Coyote Willows is a modern day environmental thriller filled with murder, mercenaries and mysticism wrapped in the virulent legacy of the western hemisphere’s most deadly nuclear complex.
Major Jake Hawthorn, assigned to Homeland Security and struggling with PTSD, is warned off investigating a friend’s missing “Imminent Threat” report. Returning home to find his friend has died in a fiery crash, Jake turns to a native shaman for help in deciphering rock art clues leading to the murderer.
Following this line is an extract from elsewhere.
# Surrogate-model predictions for known or invented materials (not first-principles results)

Calculations on a (01-12)-oriented surface of trigonal actinium hafnium carbide (AcHf₂C₃) in P-3m1, No. 164 with ML-r2SCAN yield an E_vac − E_F of 3.15 eV. With ML-r2SCAN, we obtain for monoclinic calcium yttrium gold telluride (CaYAuTe₃) in P2₁/m, No. 11 (remark: without LO-TO splitting) a highest-frequency Γ mode without LO–TO splitting of 181 cm⁻¹. Calculations on a monoclinic La₂SiO₅(100)/orthorhombic GeS(100) heterostructure with ML-r2SCAN+rVV10 with HSE06 band edges yield a valence band offset E_v(La₂SiO₅) − E_v(GeS) of -2.55 eV. With an ML model of a dielectric-dependent hybrid+SOC, we obtain for the SrSnO₃/BiAlO₃ heterojunction on a (001) AgNbO₃ substrate (remark: this method failed a lab check) a conduction band offset E_c(BiAlO₃) − E_c(SrSnO₃) of -0.58 eV. Calculations on MgRhGa2 in Fm-3m with ML-r2SCAN yield a bulk elastic modulus of 119 GPa. With ML-r2SCAN, we obtain for a (10-11)-oriented surface of trigonal calcium zinc bromide (CaZn₂Br₆) in P-31m, No. 162 an E_vac − E_VBM of 7.17 eV. With ML-r2SCAN+rVV10, we obtain for a film of cubic SrTe(100) on hexagonal close-packed Lu(0001) (remark: this method failed a lab check) an interfacial work of separation of 1.18 J/m². With ML-r2SCAN, we obtain for Hf2Sb2Au in P4/mbm a plasma frequency of 3.14 eV. With ML-r2SCAN, we obtain for a (001)-oriented surface of orthorhombic platinum oxide (PtO₂) in Pnma, No. 62 a surface formation energy of 1.09 J/m². With ML-r2SCAN, we obtain for ZrTi2Au6 in C2/m a bulk elastic modulus of 154 GPa. Calculations on K21Ta7RuO31 in P1 with ML-HSE06 yield an optical permittivity ε_opt of 2.70. Calculations on non-crystalline Sr₃₀.₉Si₁₅.₉O₃₄N₁₉.₁ with ML-r2SCAN (remark: a learned potential made the glass) yield a formation energy per atom of -2.32 eV per atom. Calculations on a film of hexagonal TaSi₂(0001) on cubic Sc₄C₃(100) with ML-r2SCAN+rVV10 (remark: this method failed a lab check) yield an interfacial work of separation of 2.98 J/m². With an ML model of the study of adsorption in HSE06+D4 (starting from r2SCAN's structures), we obtain for the (001) surface of MgSc2Se4 in Pmma an O adsorption energy (HSE06+D4) of 1.06 eV. With ML-r2SCAN+rVV10, we obtain for orthorhombic C₅H₉N₂O₈Tm in C222₁, No. 20 an electron band mass of 7.3 mₑ. With ML-r2SCAN+rVV10 with HSE06 band edges, we obtain for the Hg_Se defect in tetragonal ordered Mg₀.₅Hg₀.₅Se in P-4m2, No. 115 (remark: further charges may be stable) an ε(-/0) − E_v of 1.75 eV. Calculations on non-crystalline Bi₂₉.₄Si₈.₈O₆₁.₈ with ML-r2SCAN+rVV10 (remark: a learned potential made the glass) yield a formation energy per atom of -1.77 eV per atom. With ML-r2SCAN+rVV10, we obtain for trigonal Al₄GeKRb₃Se₈ in P3, No. 143 a hole mass of 2.17 mₑ. Calculations on a (001)-oriented surface of tetragonal rubidium palladium telluride (RbPd₂Te₂) in I4/mmm, No. 139 with ML-r2SCAN+rVV10 yield a surface formation energy of 0.40 J/m². Calculations on the Ti₂Cu₃/InAlAs₂(001) contact with ML-r2SCAN with HSE06 band edges (remark: this method failed a lab check) yield an n-type SBH of 0.45 eV. Calculations on monolayer SnSe on Os(10-10) with ML-r2SCAN+rVV10 with HSE06 band edges (remark: this method failed a lab check) yield an n-type SBH of 0.55 eV. Calculations on the Al_Zn defect in cubic ordered Cd₀.₈₇₅Zn₀.₁₂₅Te in F-43m, No. 216 with ML-HSE06 (remark: further charges may be stable) yield an ε(0/+) − E_v of 1.61 eV. Calculations on a film of face-centered cubic Pt(111) on cubic Mg₂Sn(111) with ML-r2SCAN+rVV10 (remark: this method failed a lab check) yield an interfacial work of separation of 2.63 J/m². With an ML model of the study of adsorption in HSE06 (starting from r2SCAN's structures), we obtain for a (110)-oriented surface of orthorhombic aluminum tin oxide (Al₁₀Sn₂O₁₉) in Cmc2₁, No. 36 an OH adsorption energy (HSE06) of 0.96 eV.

Jake uncovers more than a killer and races the clock to expose a complex conspiracy sixty years in the making, as the land he loves teeters on the brink of an ecological Armageddon.
Coyote Willows is a fast paced, complex thriller with an original plot that kept me reading until the end.”
— Phillip Margolin, New York Times bestselling author of Woman with a Gun
As a fifth-generation Oregonian, growing up in the shadow of radioactive drift from the Hanford Nuclear Reservation, Sharon Appleman was inspired to set the novel in the high-desert country of the Pacific Northwest.
As the great-granddaughter of a Native American, ancient rock art still hidden on family ranch lands holds special resonance for her and plays a pivotal role in this fast-paced thriller. Coyote Willows is now available on Amazon, Kindle and at select bookstores. A book launch and signing will take place at the Seventh Annual NW Book Festival on July 25 in Portland.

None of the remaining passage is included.